Malaysia’s economy remained robust in 2024, supported by strong domestic and external demand, according to the International Monetary Fund (IMF). In a statement concluding its 2025 Article IV consultation mission to the country, the IMF underscored the importance of continued reforms and fiscal prudence to navigate a challenging global environment.

Economic Growth and Inflation Outlook

Economic growth in Malaysia is projected to moderate slightly, from 5.0% in 2024 to 4.7% in 2025, amid uncertainties in the global landscape. “Risks to growth are tilted to the downside,” said Masahiro Nozaki, head of the IMF mission. He noted external pressures, including potential geoeconomic fragmentation, as key factors affecting investment growth. However, the implementation of large domestic investment projects could provide an upside to the outlook.

Inflation remained steady at 2.0% in 2024 but is expected to rise to 2.6% in 2025 due to tighter labor market conditions and planned reforms to the RON95 gasoline subsidy. The IMF cautioned that inflation risks are skewed to the upside, driven by global commodity price shocks and domestic wage pressures.

Fiscal and Monetary Policy Recommendations

The IMF welcomed Malaysia’s commitment to fiscal consolidation, including the passage of the Public Finance and Fiscal Responsibility Act in 2023 and ongoing subsidy reforms. The Fund emphasized the need for “high-quality, durable revenue and expenditure measures” to rebuild fiscal buffers and meet medium-term deficit and debt targets.

Targeted cash transfers to vulnerable households were recommended to mitigate the impact of fiscal adjustments.

On monetary policy, the IMF described Bank Negara Malaysia’s current neutral stance as appropriate, advising readiness to tighten if inflationary pressures intensify. The Fund also stressed the importance of maintaining exchange rate flexibility to ensure economic resilience.

Structural Reforms and Financial Stability

The IMF praised Malaysia’s progress under the Economy MADANI Framework, highlighting the importance of timely structural reforms to boost productivity and inclusive growth. Key priorities include strengthening social safety nets through initiatives like the PADU digital registry and advancing the country’s transition to net-zero emissions.

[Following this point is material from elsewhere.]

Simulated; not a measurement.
{"material": "A stack of MoS₂, WS₂ and WS₂, from the bottom, stacked as AbA BcB AbA", "series": ["A stack of MoS₂, WS₂ and WS₂, from the bottom: the stacking changes"], "method": "Plane-wave PAW DFT in VASP, with static nuclei and a dipole correction, for a free-standing stack. It's relaxed in r²SCAN+rVV10 at 380 eV and 12×12 k-points, and again in each of rev-vdW-DF2, optB86b-vdW and LDA, on that method's own lattice. The layers are strained to one lattice, at which their tensions cancel, so there is no moiré. HSE06-D3(BJ) gives single points on the r²SCAN+rVV10 structures, at 350 eV and 9×9 k-points. Levels are generalised Kohn–Sham ones, on the mesh and the lines of symmetry, or for HSE06 on its mesh and at the main method's edges and valleys. Spin–orbit coupling is left out unless it's named, and starts with spin were tried in r²SCAN+rVV10. Each layer's type of structure is assumed, and it may never have been made in that form. The stacking is chosen, and keeps its threefold symmetry. It needn't be the lowest. The FFT grids are set by hand, so that compared runs share them, and VASP warns wherever one is under its accurate size.", "definitions": "A stacking's letters are its planes' sites from the bottom, with capitals for the anions and a space between layers. Two layers are parallel if the sites run the same way from the first plane of each to its second. The binding energy is against the layers alone on the same lattice, per area of one interface, and a spacing is between the facing planes of atoms. The potential's step is the electrostatic potential in the vacuum above less that below, and so is positive where the dipole points up. An electron's vacuum level is that much higher below than above. The polarisation is the dipole per area, which is ε₀ times the step. The moved electrons are those that cross the middle of a gap as the layers are put together.", "known_errors": ["Against measurements, r²SCAN+rVV10's mean absolute error, as a share of their mean, is 16% for the steps of BN's and four dichalcogenides' parallel stacks of 2 to 6 layers (chiefly Wang et al., arXiv:2108.07659, and Cao et al., arXiv:2407.20303; 14 values, mostly too low; 18% in changes between like cases, with 13 of 16 the right way; mark met); 0.3% for hexagonal layers' lattice constants, against their bulk crystals' (11 values, mostly too high; 2.2% in changes between like cases, with 53 of 53 the right way; mark met); 1.6% for the distances between layers' middles, against their bulk crystals' (13 values, mostly too high; 3.4% in changes between like cases, with 67 of 67 the right way; mark met). The marks are our own, and were set beforehand.", "r²SCAN+rVV10's steps are 10% off measured ones in bilayers and 20% in thicker stacks, for BN and dichalcogenides. It puts MoS₂'s above those of WS₂, MoSe₂ and WSe₂, where the one study of all four puts it lowest.", "The LDA has no long-range dispersion. Its binding energies in an early sample of bilayers differ from r²SCAN+rVV10's by 34% (144 cases, mostly below, and 50% at worst).", "Band edges and gaps weren't checked against measurements. These methods' gaps, HSE06's included, are usually under a free layer's quasiparticle gap."], "layers": [{"layer": "MoS₂", "structure": "trigonal prismatic (H)", "r²SCAN+rVV10": {"own_lattice_constant_A": 3.171, "strain_percent": 0.05, "size_of_its_own_step_V": 0.0}}, {"layer": "WS₂", "structure": "trigonal prismatic (H)", "r²SCAN+rVV10": {"own_lattice_constant_A": 3.173, "strain_percent": -0.02, "size_of_its_own_step_V": 0.0}}], "each_layer_against_the_one_below": ["parallel", "parallel"], "lattice_constant_A": {"r²SCAN+rVV10": 3.173, "rev-vdW-DF2": 3.168, "optB86b-vdW": 3.166, "LDA": 3.127}, "binding_energy_meV_per_A2": {"r²SCAN+rVV10": 21.93, "rev-vdW-DF2": 22.43, "optB86b-vdW": 24.98, "LDA": 12.19}, "spacings_from_the_bottom_A": {"r²SCAN+rVV10": [3.12, 3.132], "rev-vdW-DF2": [3.036, 3.049], "optB86b-vdW": [3.056, 3.069], "LDA": [2.918, 2.938]}, "potential's_step_mV": {"r²SCAN+rVV10": 31.2, "rev-vdW-DF2": 35.6, "optB86b-vdW": 34.4, "LDA": 39.6, "HSE06-D3(BJ)": 23.0}, "methods_agree_on_its_sign": "yes", "polarisation_pC_per_m": {"r²SCAN+rVV10": 0.276, "rev-vdW-DF2": 0.315, "optB86b-vdW": 0.305, "LDA": 0.351, "HSE06-D3(BJ)": 0.204}, "electrons_moved_up_across_each_gap_1e12_per_cm2": {"r²SCAN+rVV10": [0.7, -1.61]}, "gap_eV": {"r²SCAN+rVV10": 1.028, "rev-vdW-DF2": 1.01, "rev-vdW-DF2 with spin–orbit coupling": 0.998, "optB86b-vdW": 1.039, "LDA": 1.001, "HSE06": 1.402}, "valence_and_conduction_edges_against_the_vacuum_above_eV": {"r²SCAN+rVV10": [-5.387, -4.359], "rev-vdW-DF2": [-5.406, -4.396], "rev-vdW-DF2 with spin–orbit coupling": [-5.4, -4.402], "optB86b-vdW": [-5.382, -4.343], "LDA": [-5.314, -4.313], "HSE06": [-5.602, -4.2]}, "their_places": {"r²SCAN+rVV10": ["Γ, with 14%, 62% and 24% on the layers from the bottom", "K, with 100%, 0% and 0% on the layers from the bottom"], "rev-vdW-DF2 with spin–orbit coupling": ["Γ, with 15%, 63% and 22% on the layers from the bottom", "K, with 100%, 0% and 0% on the layers from the bottom"], "HSE06": ["Γ, with 13%, 62% and 25% on the layers from the bottom", "K, with 100%, 0% and 0% on the layers from the bottom"]}, "r²SCAN+rVV10_structure": {"cell_A": [[2.7476, -1.5863, 0.0], [2.7476, 1.5863, 0.0], [0.0, 0.0, 30.0]], "fractional_positions": {"S": "0.0000 0.0000 0.2396; 0.0000 0.0000 0.3435; 0.3333 0.3333 0.4475; 0.3333 0.3333 0.5518; 0.0000 0.0000 0.6562; 0.0000 0.0000 0.7605", "Mo": "0.3333 0.3333 0.2915", "W": "0.6667 0.6667 0.4996; 0.3333 0.3333 0.7084"}}, "run_times": ["r²SCAN+rVV10 relaxation in VASP, 8 runs (3 atoms): 62 to 117 s each on 8 vCPUs (AMD EPYC, Intel Xeon).", "r²SCAN+rVV10 relaxation in VASP, 5 runs (3 to 9 atoms): 91 to 626 s each on 16 vCPUs (AMD EPYC).", "r²SCAN+rVV10 single point and bands in VASP (9 atoms): 380 s on 16 vCPUs (AMD EPYC).", "rev-vdW-DF2 relaxation in VASP, 11 runs (3 to 9 atoms): 29 to 196 s each on 8 vCPUs (AMD EPYC, Intel Xeon).", "rev-vdW-DF2 single point and bands in VASP (9 atoms): 218 s on 16 vCPUs (AMD EPYC).", "rev-vdW-DF2 single point and bands with spin–orbit coupling in VASP (9 atoms): 702 s on 32 vCPUs (AMD EPYC).", "optB86b-vdW relaxation in VASP, 11 runs (3 to 9 atoms): 37 to 240 s each on 8 vCPUs (AMD EPYC, Intel Xeon).", "optB86b-vdW single point and bands in VASP (9 atoms): 144 s on 16 vCPUs (AMD EPYC).", "LDA relaxation in VASP, 11 runs (3 to 9 atoms): 23 to 164 s each on 8 vCPUs (AMD EPYC, Intel Xeon).", "LDA single point and bands in VASP (9 atoms): 161 s on 16 vCPUs (Intel Xeon).", "r²SCAN+rVV10 single points with spin in VASP (9 atoms): 556 s on 16 vCPUs (AMD EPYC).", "r²SCAN+rVV10 single points of the layers, together and alone, in VASP (9 atoms): 287 s on 16 vCPUs (AMD EPYC).", "HSE06-D3(BJ) single point in VASP (9 atoms): 4,142 s on 32 vCPUs (AMD EPYC)."]}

Malaysia’s financial sector remains sound, with robust capital and liquidity positions among banks. While systemic risks appear contained, the IMF recommended vigilance in areas such as leveraged borrowing, bank-nonbank interlinkages, and climate and cyber risks.

Looking Ahead

“Malaysia’s strong economic performance provides the country with a window of opportunity to advance its ambitious reform agenda,” Nozaki stated, urging further efforts to enhance governance and prepare for challenges like artificial intelligence integration.

The IMF’s findings will be detailed in a report to be reviewed by its Executive Board in the coming months. The mission team extended its gratitude to the Malaysian authorities and stakeholders for their cooperation and constructive discussions.